Despite the lost lives in Paris, and testimony from security experts at the FBI, the Department of Homeland Security and the National Counterterrorism Force that properly vetting the refugees is impossible, the Syrians may soon be in the U.S. unless Congress defunds the $1.2 billion resettlement program, an action itself that may be problematic.
When it comes to immigration-related issues, the Republican-controlled Congress is viewed with as much apprehension as the White House. Nevertheless, the House introduced a bill to pause Syrian migration that would require Homeland Security, the FBI and the intelligence community to sign off on every refugee President Obama wants to bring to the U.S. Titled the American Safety Against Foreign Enemies Act of 2015, or the American SAFE Act, the legislation would not stop Obama’s goal of admitting 10,000 refugees this year, but it would force him to impose new checks.
Tellingly, a stronger bill doesn’t have Republican leadership’s support. U.S. Rep.
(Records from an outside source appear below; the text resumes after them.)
Calculated properties

With r2SCAN+rVV10, we obtain for orthorhombic Cr3C2(001) grown on antifluorite Rh2P(100) a separation work of 5.33 J/m2, a minimum interfacial distance of 2.18 angstrom and a work function difference (film minus the substrate) of 0.08 eV. With r2SCAN+rVV10 with HSE06 band edges, we obtain for the monoclinic ZrO2(11-1)/monoclinic Ba3As14(001) heterojunction a ΔE_v (film relative to the substrate) of -1.93 eV and a ΔE_c (film relative to the substrate) of 1.52 eV. With r2SCAN+rVV10, we obtain for Ru(0001) bonded to TiC(001) an ideal work of separation (W_sep) of 3.82 J/m2, a metal–substrate work of adhesion W_a (not exceeding 2σ_metal) of 3.82 J/m2, a contact angle θ of 80 ° and an equilibrium interface separation d_eq of 1.53 angstrom. Calculations on tetragonal YSi2(103) grown on monoclinic ScAl3N4(010) [wurtzite (11-20)] with r2SCAN+rVV10 yield a minimum interfacial distance of 1.79 angstrom and an interfacial dipole shift of 1.57 eV. Calculations on the interface of BaZr0.5Sn0.5O3 with BaSnO3, (001) orientation, at the in-plane lattice constant of LaInO3 with a dielectric-dependent hybrid+SOC yield a ΔE_v (first layer relative to the second layer) of -0.024 eV, a calculated E_g(first layer) of 6.595 eV and a calculated E_g(second layer) of 3.041 eV. Calculations on I4/mcm CuAl2(101) on Pm-3m Ca3BiN(100) with r2SCAN+rVV10 (remark: this method failed a lab check: work of separation) yield a separation work of 1.58 J/m2. Calculations on W(110)/single-layer SnSe2 with r2SCAN+rVV10 with HSE06 band edges (remark: the sheet didn't stay whole; this method failed a lab check: a barrier's change between two contacts, against spectra) yield a Schottky barrier Φ_n of 0.413 eV and a Schottky barrier Φ_p of 1.022 eV. Calculations on amorphous Al2Si2O7 on monolayer MoSe2 with dielectric-dependent PBE0 (remark: a learned potential made the glass; this method failed its lab check) yield a calculated E_g,ins of 8.554 eV. Calculations on R-3c RhF3(10-14) on P21/c La2SiO5(10-1) with r2SCAN+rVV10 yield a separation work of 2.22 J/m2, a minimum interfacial distance of 2.01 angstrom and an interfacial dipole shift of 2.16 eV. With r2SCAN+rVV10 with HSE06 band edges, we obtain for the monoclinic HfSe3(101)/orthorhombic Sb2Se3(100) heterojunction a ΔE_v (film relative to the substrate) of 0.20 eV and a ΔE_c (film relative to the substrate) of -0.32 eV. Calculations on the β-W(100)/cubic AlP(110) interface with r2SCAN+rVV10 with HSE06 band edges (remark: this method failed a lab check: a barrier's change between two metals on one substrate) yield a Schottky barrier Φ_n of 0.66 eV and a Schottky barrier Φ_p of 1.61 eV. With r2SCAN+rVV10, we obtain for I-42d CdSiAs2(101) on Pbcn Rh2S3(100) a separation work of 0.68 J/m2, a minimum interfacial distance of 2.44 angstrom and an interfacial dipole shift of -0.31 eV. With r2SCAN, we obtain for Si(110)/MoSi2(001) heterointerface with In atoms occupying Si sites (1.59×10¹⁴ cm⁻²) (remark: an idealized interface; this method failed its lab check) a change in n-type Schottky barrier height (doped − undoped) of 0.02 eV. With r2SCAN+rVV10, we obtain for I-42d AgInSe2(101) on I-42d AgAlTe2(101), fit 2 a separation work of 0.97 J/m2, a minimum distance across the interface of 2.40 angstrom and a potential step due to the interface dipole of 0.00 eV. With r2SCAN+rVV10, we obtain for bilayer PbAs2Te4 an interfacial normal stiffness of 28.6 GPa/nm, a shear-mode force constant per unit area of 15.5 GPa/nm and a vertical separation Δz from the lower layer's top atom to the upper layer's bottom atom of 2.990 angstrom. Calculations on Ge(001)/NiGe(010) heterointerface with Al atoms occupying Ge sites (1.55×10¹⁴ cm⁻²) with HSE06 (remark: a lone dopant may differ; an idealized interface; the same calculation in r2SCAN failed its lab check) yield a segregation energy relative to bulk germanium of -1.28 eV, an interface segregation energy with respect to a bulk-like site in NiGe of -0.23 eV and a dopant energy difference (NiGe interior minus Ge interior) of -1.05 eV. With r2SCAN+rVV10 with HSE06 band edges, we obtain for the orthorhombic IrSi(010)/tetragonal ZnSiAs2(101) interface (remark: this method failed a lab check: a barrier's change between two metals on one substrate) a Schottky barrier Φ_n of 1.17 eV and a Schottky barrier Φ_p of 0.53 eV. Calculations on orthorhombic Cu2GeTe3(010) grown on orthorhombic Sb2Se3(100) with r2SCAN+rVV10 yield a minimum interfacial distance of 2.51 angstrom and an interfacial dipole shift of 0.13 eV. Calculations on the cubic Nb3Ge(110)/C-type Gd2O3(110) interface with r2SCAN+rVV10 with HSE06 band edges (remark: this method failed a lab check: a barrier's change between two metals on one substrate; 4f levels left out) yield a Schottky barrier Φ_n of 1.28 eV and a Schottky barrier Φ_p of 4.11 eV. With r2SCAN, we obtain for a-ZrO2 with a largely disordered CaCr overlayer, interfacial oxygen 2 nm⁻² (remark: a learned potential made the glass) an electrode work function (WF) after interface cleavage of 2.993 eV and an unrelaxed work of separation of 3.710 J/m2. Calculations on the cubic CeO2(110)/tetragonal Ga2AsP(100) [zincblende (110)] heterojunction with r2SCAN+rVV10 with HSE06 band edges yield a ΔE_v (film relative to the substrate) of -2.62 eV and a ΔE_c (film relative to the substrate) of -0.90 eV. Calculations on WSi2(110)/single-layer MoSi2N4 with r2SCAN+rVV10 yield an unrelaxed work of separation W_sep of 0.392 J/m2, an interfacial separation d_int of 3.509 angstrom, a contact work function of 4.335 eV and a change in E_vac after adding the 2D layer of -0.437 eV. Calculations on monoclinic CuAl(001) grown on loellingite FeAs2(101) with r2SCAN+rVV10 (remark: this method failed a lab check: work of separation) yield a separation work of 2.24 J/m2. Calculations on the hexagonal La10Si8O3(10-10)/anti-Ruddlesden-Popper Ca4P2O(001) interface with r2SCAN+rVV10 with HSE06 band edges (remark: this method failed a lab check: a barrier's change between two metals on one substrate) yield a Schottky barrier Φ_n of 0.54 eV and a Schottky barrier Φ_p of 1.50 eV. Calculations on Im-3m Ta(110) on I-42d ZnSnP2(110) with r2SCAN+rVV10 yield a minimum interfacial distance of 2.41 angstrom and an interfacial dipole shift of 0.06 eV. Calculations on TiTe2/single-layer GeS with r2SCAN+rVV10 yield an unrelaxed work of separation W_sep of 0.312 J/m2, an interfacial separation d_int of 3.321 angstrom, a contact work function of 5.021 eV and a change in E_vac after adding the 2D layer of -0.048 eV. Calculations on the AlGaN2(0001)/TiPt8 interface with r2SCAN with HSE06 band edges (remark: this method failed its lab check) yield a Schottky barrier Φ_n of 2.54 eV and a Schottky barrier Φ_p of 1.64 eV. With r2SCAN+rVV10, we obtain for I4/mmm NbPd3(112) on F-43m BN(110) a minimum interfacial distance of 2.13 angstrom and an interfacial dipole shift of -0.22 eV. With r2SCAN+rVV10, we obtain for the SiC(110) [F-43m]/cubic GaN(110) heterojunction (remark: this method missed its lab check) a ΔE_c (film relative to the substrate) of 0.10 eV. In experiments on the interface of SiC with GaN, the conduction band offset is 0.62 eV (in size, on 6H-SiC, type-II). Calculations on ScAg on 4H-SiC(0001) with r2SCAN yield an energy per unit interface area of 0.97 J/m2. With r2SCAN+rVV10 with HSE06 band edges, we obtain for Fdd2 PdF4(110) on I4/mcm TlInSe2(110) a ΔE_v (film relative to the substrate) of -2.18 eV. Calculations on Cd(0001) bonded to MoSi2(001) with r2SCAN+rVV10 yield an ideal work of separation (W_sep) of 1.48 J/m2, a metal–substrate work of adhesion W_a (not exceeding 2σ_metal) of 0.92 J/m2, a contact angle θ of 0 ° and an equilibrium interface separation d_eq of 2.56 angstrom.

Simulation summary

| Compound | Symmetry | Case | Method | Remark | Result |
|---|---|---|---|---|---|
| α-cristobalite SiO2(101) with 4.9 single silanols per nm² | - | etch step (*O)Si(OH)3 + H3PO4(g) → *OH + Si(OH)3(OPO(OH)2)(g) (H3PO4 breaking the last Si-O back bond; once the site has reacted with 2 H2O), 1.63 nm² cell | r²SCAN+rVV10 | - | vacuum-aligned HOMO level of the starting slab -8.26 eV; vacuum-aligned LUMO level of the starting slab -1.62 eV; E_HOMO − E_vac of the slab (after the step, any gaseous product desorbed) -7.75 eV; position of the slab's lowest empty electronic level after the step and loss of any gaseous product (vacuum level set to zero) -1.31 eV |
| breaking of the Si–O bond by aqueous HF plus H3O⁺ in a Si(NH2)2(OH)-OSiH3 cluster representing silicon oxynitride | - | associative mechanism, 3 additional explicit waters, preformed etchant complex at 1 mol/L | r²SCAN-D4/SMD//B3LYP-D4 | this method missed its lab check | Gibbs free energy of the third intermediate (adduct) relative to the separated reactants at 25 °C -109.3 kJ mol⁻¹; free energy of the adduct INT4 relative to the isolated reactants at 25 °C -87.5 kJ mol⁻¹; ΔG of the fifth intermediate (adduct) vs. separated reactants at 25 °C -86.2 kJ mol⁻¹; ΔG(TS6, Si–O cleavage) vs. separated reactants at 25 °C -74.3 kJ mol⁻¹; G(product complex) − G(separated reactants) at 25 °C -102.2 kJ mol⁻¹ |
| thiophene adsorbed on bare monoclinic HfO2(-111) | - | molecular adsorbate, areal density 0.76 nm⁻² | rev-vdW-DF2//r²SCAN+rVV10 | not checked against measurements | binding energy to the surface (negative if bound) -0.87 eV |
| clean (010) face of orthorhombic NiSi (Pnma, shortest axis b) | - | C atom (in C5MoO5; bonded to O and Mo; one of 5 alike) of reacted Mo(CO)6 (split into C5MoO5 (on Ni and Si) and CO (on Ni)), adsorbate coverage of 0.89 per nm² | r²SCAN ΔSCF on r²SCAN+rVV10 geometries | not checked against measurements; the thin slab distorts; the surface is metastable, as it has a lower form; other products may be lower | C 1s core-level shift (work function of the adsorbate-free surface added) with respect to C bound to O and Mo in gaseous molybdenum hexacarbonyl -2.50 eV; initial-state part of the C 1s shift (relative to C bonded to O and Mo in gaseous hexacarbonylmolybdenum, after adding the adsorbate-free surface's work function) 0.01 eV; final-state (screening) part of the C 1s shift (relative to C bonded to O and Mo in gaseous hexacarbonylmolybdenum, after adding the adsorbate-free surface's work function) -2.51 eV |
| gas-phase dissociative electron attachment e⁻ + SnCl3(NHtBu) → SnCl2(NHtBu) + Cl⁻ | - | - | r²SCAN-D4//ωB97X-D3(BJ) | not checked against measurements | thermochemical threshold E_th(0 K) -0.15 eV |
| CH3NH2 adsorbed on Si-terminated MnP-type RhSi(011) (axes b < a < c) | - | - | RPBE//rev-vdW-DF2 | the same calculation in rev-vdW-DF2 missed its lab check on binding energies | harmonic free energy of adsorption at 10 Pa and 200 °C 0.45 eV; harmonic free energy of adsorption at 10 Pa and 300 °C 0.69 eV; harmonic free energy of adsorption at 10 Pa and 400 °C 0.94 eV |
| L12 ScIr3 | Pm-3m | averaged over orientations, single crystal with fully diffuse surfaces | r²SCAN + a Boltzmann size-effect model | not checked against measurements; its bulk resistivity comes from a calculation that missed its lab check | square-wire resistivity at 295 K and 5 nm linewidth 34.5 uOhm cm; square-wire resistivity at 295 K and 10 nm linewidth 27.7 uOhm cm; square-wire resistivity at 295 K and 20 nm linewidth 24.4 uOhm cm; square-wire resistivity at 295 K and 50 nm linewidth 22.5 uOhm cm |
| hydrogen-terminated silicon (111) surface (one H per topmost atom) after replacing 2.6 hydrogen atoms per square nanometer with fluorine | - | recoil ejection of F from the surface, topmost F, bonded to 1 surface Si atom, initial velocity along the outward normal, 1.15 nm² supercell, T = 0 K | r²SCAN molecular dynamics | this method missed its lab check on differences between elements' cohesive energies; from the kinematics of one elastic head-on hit from behind, so not a sputtering threshold | He ion energy required to give the threshold recoil in a head-on elastic collision 11.4 eV; Ne ion energy required to give the threshold recoil in a head-on elastic collision 6.53 eV; Ar ion energy required to give the threshold recoil in a head-on elastic collision 7.47 eV; Kr ion energy required to give the threshold recoil in a head-on elastic collision 10.8 eV; Xe ion energy required to give the threshold recoil in a head-on elastic collision 14.8 eV; electron energy at which the maximum energy transfer T_max equals the threshold recoil energy 53.7 keV |
| gaseous TiCl(OMe)⁻ | - | anion of: chloro(methoxo)titanium | ωB97M-V//ωB97X-D3(BJ) | - | spin degeneracy of the electronic ground state 2 |
| gas-phase ion-pair formation e⁻ + AlH2(NEtMe) → AlH2⁻ + NEtMe⁺ (rearranged) + e⁻ | - | - | CCSD(T)//ωB97X-D3(BJ) | not checked against measurements | thermochemical threshold E_th(0 K) 8.20 eV |
| SiH3SiH(ads) → SiH3(ads) + SiH(ads) on CoSi2(111) with Si termination | - | - | RPBE//rev-vdW-DF2 | an earlier saddle may be higher | energy barrier for the surface reaction from the adsorbed initial state 0.62 eV |
| TiSi2 | Fddd | stoichiometric crystal, with a the shortest axis and c the longest | r²SCAN + transition-state theory with r²SCAN vibrations | this method missed its lab check on diffusion in compounds; leaves out a mechanism that could be faster; a lower path may exist | E_a of the net-transport (non-tracer) diffusivity of Ti along b at 300 °C 4.91 eV; log10 D_Ti (cm²/s) at 100 °C, ∥ b, net transport, not tracer -64.8; log10 D_Ti (cm²/s) at 300 °C, ∥ b, net transport, not tracer -41.7; log10 D_Ti (cm²/s) at 400 °C, ∥ b, net transport, not tracer -35.3; frequency factor D_0 of the titanium net-transport diffusivity (not the tracer value), b-axis direction 30 cm²/s; b-axis diffusion activation volume of Ti for net transport, not tracer diffusion 0.80 atomic volumes |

Computed values

Ru3TiSc2 (P-3m1, no. 164) was studied in DFT (PBE) (remark: doubtful), where its electronic density of states near the Fermi level (within about 0.4 eV) equals 0.628 states/eV per atom.
W substituting for Mo in NbMoSe4 (P-6m2) (1 in 4) was studied in rev-vdW-DF2, where its electronic density of states near the Fermi level (within about 0.4 eV) equals 0.406 states/eV per atom.
The neutral carbon interstitial (C_i) in SrCa3 (Pm-3m, no. 221) (32-atom supercell) was studied in DFT (PBEsol), where its electronic density of states near the Fermi level (within about 0.4 eV) equals 1.169 states/eV per atom.
WMoTi6C2N2 (C2, no. 5) was studied in DFT (r2SCAN), where its electronic density of states near the Fermi level (within about 0.4 eV) equals 0.464 states/eV per atom and its mixing enthalpy with respect to Imm2 Ti3WCN and Imm2 Ti3MoCN equals -0.434 meV atom⁻¹.
Within DFT (PBE), PtBaSb3 (Fmm2, no. 42) is found to have an electronic density of states near the Fermi level (within about 0.4 eV) of 0.489 states/eV per atom.
Within DFT (PBE), substitutional selenium on the sulfur site (Se_S) (site 2 of 3) in NbWS3Te (P3m1, no. 156) (1 in every 12 substituted) (remark: doubtful) is found to have an electronic density of states near the Fermi level (within about 0.4 eV) of 0.513 states/eV per atom.
PtIrSi2 (Pmn2_1, no. 31) was studied in DFT (PBE), where its electronic density of states near the Fermi level (within about 0.4 eV) equals 0.146 states/eV per atom.
Substitutional niobium on the tantalum site (Nb_Ta) in RuTa (R-3m, no. 166) (1 in every 16 substituted) was studied in DFT (PBE), where its electronic density of states near the Fermi level (within about 0.4 eV) equals 1.098 states/eV per atom.
Within DFT (r2SCAN), substitutional bismuth on the tin site (Bi_Sn) (site 2 of 2) in Sn2Zn3Ag3 (Pmm2, no. 25) (1 in every 8 substituted) is found to have an electronic density of states near the Fermi level (within about 0.4 eV) of 0.277 states/eV per atom.
Substitutional tin on the gallium site (Sn_Ga) in GaInTe2 (R-3m, no. 166) (1 in every 7 substituted) was studied in DFT (PBEsol), where its electronic density of states near the Fermi level (within about 0.4 eV) equals 0.427 states/eV per atom.
MoNb2TiN4 (P-3m1, no. 164) was studied in DFT (PBE), where its electronic density of states near the Fermi level (within about 0.4 eV) equals 0.383 states/eV per atom.
Within r2SCAN+rVV10, WSTe (Pm, no. 6) is found to have an electronic density of states near the Fermi level (within about 0.4 eV) of 0.256 states/eV per atom.
Within DFT (PBE), the neutral cobalt self-interstitial (Co_i) in NiCoSi4 (Pmmn, no. 59) (24-atom supercell) is found to have an electronic density of states near the Fermi level (within about 0.4 eV) of 0.230 states/eV per atom.
C substituting for N (next to 6 W) in TaW2Mo2N5 (P-6m2) (5% C) was studied in DFT (PBE), where its electronic density of states near the Fermi level (within about 0.4 eV) equals 0.486 states/eV per atom.
Within DFT-LDA, Zr substituting for Ca in LiCaCu4 (Cmmm) (under +0.5% of biaxial strain in the (100) plane ({11-20} on the underlying hexagonal axes), 16.7% Zr) is found to have an electronic density of states near the Fermi level (within about 0.4 eV) of 0.451 states/eV per atom.
Within DFT (PBEsol), TiGa3O6 (R3) (remark: doubtful) is found to have an electronic density of states near the Fermi level (within about 0.4 eV) of 0.327 states/eV per atom and a spin polarization near the Fermi level of 88.38 %.
Within DFT (PBEsol), a neutral Hf vacancy in C15 HfW2 (Fd-3m) (24-atom cell) is found to have an electronic density of states near the Fermi level (within about 0.4 eV) of 0.700 states/eV per atom.
Within DFT (PBEsol), NiCu3 (Pm-3m, no. 221) (remark: doubtful) is found to have an electronic density of states near the Fermi level (within about 0.4 eV) of 0.570 states/eV per atom.
Within r2SCAN+SOC, GeSiN2 (I-42d, no. 122) is found to have an electronic density of states near the Fermi level (within about 0.4 eV) of 0.089 states/eV per atom.
Within DFT-LDA, a neutral missing molybdenum atom (V_Mo) in cubic MoBaO3 (35-atom supercell) is found to have an electronic density of states near the Fermi level (within about 0.4 eV) of 0.346 states/eV per atom.
Substitutional copper on the gallium site (Cu_Ga) in Ga2Li3 (R-3m, no. 166) (1 in every 14 substituted) was studied in DFT (PBE), where its electronic density of states near the Fermi level (within about 0.4 eV) equals 0.205 states/eV per atom.
Substitutional silver on the copper site (Ag_Cu) in Cr2CuSe4 (I4_1/amd, no. 141) (1 in every 4 substituted) was studied in MS2, where its electronic density of states near the Fermi level (within about 0.4 eV) equals 0.318 states/eV per atom, its spin polarization near the Fermi level equals 45.53 %, its total spin magnetic moment of the cell equals 21.48 Bohr magnetons and its maximum site-projected spin moment equals 2.882 Bohr magnetons.
Experimentally, CrPdO2 (R-3m) has an ordered moment of 2.2 μB (for Cr, at 2 K, by neutron diffraction, on a single crystal). Within DFT (r2SCAN), CrPdO2 (C2/m, no. 12) is found to have an electronic density of states near the Fermi level (within about 0.4 eV) of 0.150 states/eV per atom and a maximum site-projected spin moment of 2.248 Bohr magnetons.
Within DFT (PBE), substitutional scandium on the hafnium site (Sc_Hf) (site 2 of 3) in TiHf2C3 (P2/m, no. 10) (doped with 25% scandium) is found to have an electronic density of states near the Fermi level (within about 0.4 eV) of 0.222 states/eV per atom.
A neutral missing sulfur atom (V_S) in MoNbSSe3 (P3m1, no. 156) (24-atom supercell) was studied in DFT-LDA (remark: doubtful: the average over energy may be far from the value at the Fermi level itself, and can even change the other way), where its electronic density of states near the Fermi level (within about 0.4 eV) equals 0.295 states/eV per atom.
PtPd3Sr2 (R-3m, no. 166) was studied in r2SCAN+rVV10, where its electronic density of states near the Fermi level (within about 0.4 eV) equals 0.441 states/eV per atom.
Within DFT (PBEsol), substitutional tin on the gallium site (Sn_Ga) in GaInAsSb (R3m, no. 160) (1 in every 7 substituted) is found to have an electronic density of states near the Fermi level (within about 0.4 eV) of 0.157 states/eV per atom.
Within optB86b-vdW, BiIn7Au4 (Amm2, no. 38) is found to have an electronic density of states near the Fermi level (within about 0.4 eV) of 0.354 states/eV per atom.
Within GFN1-xTB (tight binding), substitutional arsenic on the germanium site (As_Ge) (site 2 of 2) in CGe2Si5 (R3m, no. 160) (1 in every 8 substituted) is found to have an electronic density of states near the Fermi level (within about 0.4 eV) of 0.170 states/eV per atom.
Mo (Im-3m, no. 229) was studied in LAK, where its electronic density of states near the Fermi level (within about 0.4 eV) equals 0.562 states/eV per atom.
Measurements on Fe (bcc) find a Young's modulus of 205 GPa (polycrystal, random grain orientation). Measurements on Fe (α, Im-3m) find a shear modulus of 82 GPa (293 K). Within DFT (PBEsol), Fe (Fm-3m, no. 225) (remark: doubtful) is found to have an electronic density of states near the Fermi level (within about 0.4 eV) of 1.643 states/eV per atom, a VRH shear modulus G of 190.5 GPa, a VRH-averaged elastic modulus E of 476.7 GPa, a single-crystal elastic constant C11 of 473.9 GPa, a single-crystal elastic constant C12 of 241.5 GPa and a single-crystal elastic constant C44 of 265.4 GPa.
Bi substituting for Mo in TiMoN (I41md) (25% Bi) was studied in DFT-LDA, where its electronic density of states near the Fermi level (within about 0.4 eV) equals 0.680 states/eV per atom.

Brian Babin’s (R-TX) bill, the Refugee Resettlement Accountability National Security Act, would halt all resettlements until the General Accountability Office can fully evaluate the refugee program’s cost and its national security risks.
The stakes are clear. In their joint August letter to Homeland Security Secretary Loretta Lynch, DHS Secretary Jeh Johnson and Secretary of State John Kerry, Alabama Senators Jeff Sessions and David Vitter demanded to know the immigration histories of 72 identified terrorists known to be within the U.S. The September 4 deadline passed without a reply.
Americans, directly affected by the nation’s refugee policy, want a voice but the White House consistently shuts them out.